The month saw progressively rising temperatures in a long spell of quite calm and sunny weather dominated by high pressure. The lack of ground moisture resulted in a high proportion of the sun’s energy being utilised to heat the air, rather than being used for evaporation. Whilst the month started damp by the 2nd as the Azores high ridged towards up and into the country the south became settled although and as it moved further east a southerly flow moved up right across the UK allowing temperatures to rise towards the mid to upper twenties centigrade. By the end of the first week given the constant sunshine and dry ground temperatures rose into the low thirties in parts of the south east, though the heat was not widespread. In fact, the middle of June was mixed with unsettled weather in the north but the high pressure remained across the south so these parts stayed dry.
It was the last ten days though of June that saw the real heatwave. High pressure developing across SE England allowing a continental flow from Spain and temperatures then exceeded 30C every day until the end of the month. From the 23rd June through until the first week of July there were 15 consecutive days when the temperature exceeded 32C somewhere in the country and five days exceeded 35C. On the 26th June 35.4C was reached at North Heath (Sussex) and East Dereham (Norfolk), this is the earliest date in the 20th century that 35C was exceeded. The old London Weather Centre in High Holborn, central London, also recorded a rooftop maximum of nearly 35C (34.8C) on the 26th, whilst Southampton’s Mayflower Park recorded a maximum of 35.6C on the 28th. Nights were particularly uncomfortable for sleeping especially in the cities with minima only falling to 20C at times. Brush and heath fires developed too across the south given the very dry conditions. The New Forest was particularly badly affected, as this 1976 clip shows http://www.youtube.com/watch?v=IHzhI2owHgM&feature=related. Many of the fires were caused by disarded glass bottles, the sun magnified by the glass would then ignite the very dry grass.
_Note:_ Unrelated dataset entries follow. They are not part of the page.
geikielite (magnesium titanium trioxide) [R-3] by PBEsol -> calculated minimum direct band gap 3.610 eV; vs measured: band gap 3.7 eV (geikielite)
YGaN2 [P3m1], -2.25% biaxial strain in the (11-20) plane by HSE06@PBE -> calculated minimum direct band gap 2.082 eV
SiC [P3m1], +1.5% biaxial strain in the (0001) plane, other dimensions held by PBEsol -> calculated minimum direct band gap 2.266 eV; vs measured: unstrained SiC (3C, F-43m): smallest direct gap 6.0 eV (298 K)
rock-salt rubidium chloride [Fm-3m] by GW (G₀W₀@LDA) -> calculated minimum direct band gap 7.832 eV; vs measured: band gap 8.5 eV
HfSiC2 [P3m1], +3% strain along [1-100], no Poisson relaxation by HSE06@PBE -> calculated minimum direct band gap 2.319 eV
SrMg2N2 [P-3m1], ε_[11-20] = -0.8%, uniaxial by LDA -> calculated minimum direct band gap 1.865 eV
antifluorite dirubidium telluride by GW (G₀W₀@PBE) -> calculated minimum direct band gap 3.571 eV
antifluorite dimagnesium silicide, ε_[001] = -1.5%, uniaxial by HSE03 (remark: doubtful: the step to a band edge, which was taken from another method's bands, may not hold here) -> calculated minimum direct band gap 2.431 eV; vs measured: unstrained Mg2Si (Fm-3m): smallest direct gap 2.17 eV (roughly, at 77 K, by reflectivity)
fluorite-type SrCl2 [Fm-3m], -3% uniaxial strain along [111] by GW (G₀W₀@PBE) -> calculated minimum direct band gap 8.035 eV; vs measured: unstrained SrCl2 (Fm-3m): band gap 7.5 eV
BeZnSe2 [R3m], +1.5% biaxial strain parallel to (0001), zero out-of-plane strain by r²SCAN -> calculated minimum direct band gap 2.819 eV
InGaN2 [R3m], ε_[0001] = +1%, uniaxial by HSE06 -> calculated minimum direct band gap 1.243 eV; vs measured: In0.5Ga0.5N (alloy, wurtzite, P63mc): band gap 1.75 eV (film, 295 K, optical absorption)
B1 barium monosulfide by HSE06 -> calculated minimum direct band gap 3.279 eV; vs measured: smallest direct gap 3.94 eV (NaCl structure, 2 K, at X)
fluorite-type mercury difluoride, at p = 1.5 GPa by PBE0@PBE -> calculated minimum direct band gap 3.753 eV
zinc-blende cadmium(II) telluride, biaxial ε_∥ = -1%, (001) plane by HSE06@PBE -> calculated minimum direct band gap 1.454 eV; vs measured: unstrained CdTe (F-43m): band gap 1.5 eV (bulk)
HfSnSe4 [I-4] by HSE06@PBE -> calculated minimum direct band gap 2.004 eV
Al2AsSb [P-4m2], -2.4% uniaxial strain along [001] by GW (G₀W₀@PBE) -> calculated minimum direct band gap 1.195 eV
dilithium cyanamide [I4/mmm] by GW (G₀W₀@PBE) -> calculated minimum direct band gap 5.837 eV
Al2PSb [P-4m2] by HSE06 -> calculated minimum direct band gap 1.288 eV
CaMg2Sb2 [P-3m1] by WC -> calculated minimum direct band gap 1.390 eV
cubic boron monoarsenide [F-43m], -2.25% strain along [110], no Poisson relaxation by PBE -> calculated minimum direct band gap 2.960 eV; vs measured: unstrained BAs (zinc blende, F-43m): smallest direct gap 4.12 eV (300 K, spectroscopic ellipsometry)
NaPCO [R3m] by r²SCAN -> calculated minimum direct band gap 3.411 eV
cubic cadmium difluoride, biaxial ε_∥ = +1.5%, (001) plane by GW (G₀W₀@PBE) -> calculated minimum direct band gap 6.087 eV; vs measured: unstrained CdF2 (Fm-3m): smallest direct gap 8.4 eV
InBN2 [P-4m2] by rSCAN -> calculated minimum direct band gap 1.143 eV
zinc-blende AlP [F-43m], +1.2% biaxial strain in the (001) plane by GW (G₀W₀@PBE) -> calculated minimum direct band gap 4.024 eV; vs measured: unstrained AlP (F-43m): smallest direct gap 3.62 eV (experimental value from Madelung's handbook)
4H-zinc(II) sulfide, initial space group P63mc by MS2 -> calculated minimum direct band gap 2.528 eV; vs measured: band gap 3.85 eV (4H)
Sc3AlN4 [P3m1], in the unit cell of Ga3AlN4 by GW (G₀W₀@PBE) -> calculated minimum direct band gap 4.255 eV
potassium bromide [Fm-3m], in the unit cell of KI by HSE06@PBE -> calculated minimum direct band gap 5.088 eV; vs measured: unstrained KBr (Fm-3m): band gap 7.4 eV
InGa2N3 [P3m1] by HSE06 -> calculated minimum direct band gap 1.591 eV
CuGaS2 [R-3m] by HSEsol -> calculated minimum direct band gap 2.420 eV; vs measured: CuGaS2 (chalcopyrite, I-42d): band gap 2.43 eV
villiaumite (sodium fluoride), at p = 6 GPa by LDA -> calculated minimum direct band gap 6.828 eV; vs measured: NaF (Fm-3m) at ambient pressure: band gap 11.5 eV
disodium telluride [Fm-3m], +1.6% strain along [110], no Poisson relaxation by HSE06@PBE -> calculated minimum direct band gap 2.773 eV
SiGe [P-6m2] by GW (G₀W₀@PBE) -> calculated minimum direct band gap 1.111 eV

Even along the coast there were quite high temperatures reported as coastal breezes were suppressed by stable high pressure inhibiting convection of the hot air inland. Temperatures above 30°C were recorded at numerous coastal locations in the latter part of June.
The heatwave continued through the rest of the summer of 1976 as well and is still remembered by many in their forties and above now as being perhaps the most persistently hot spell in the UK in their recollection.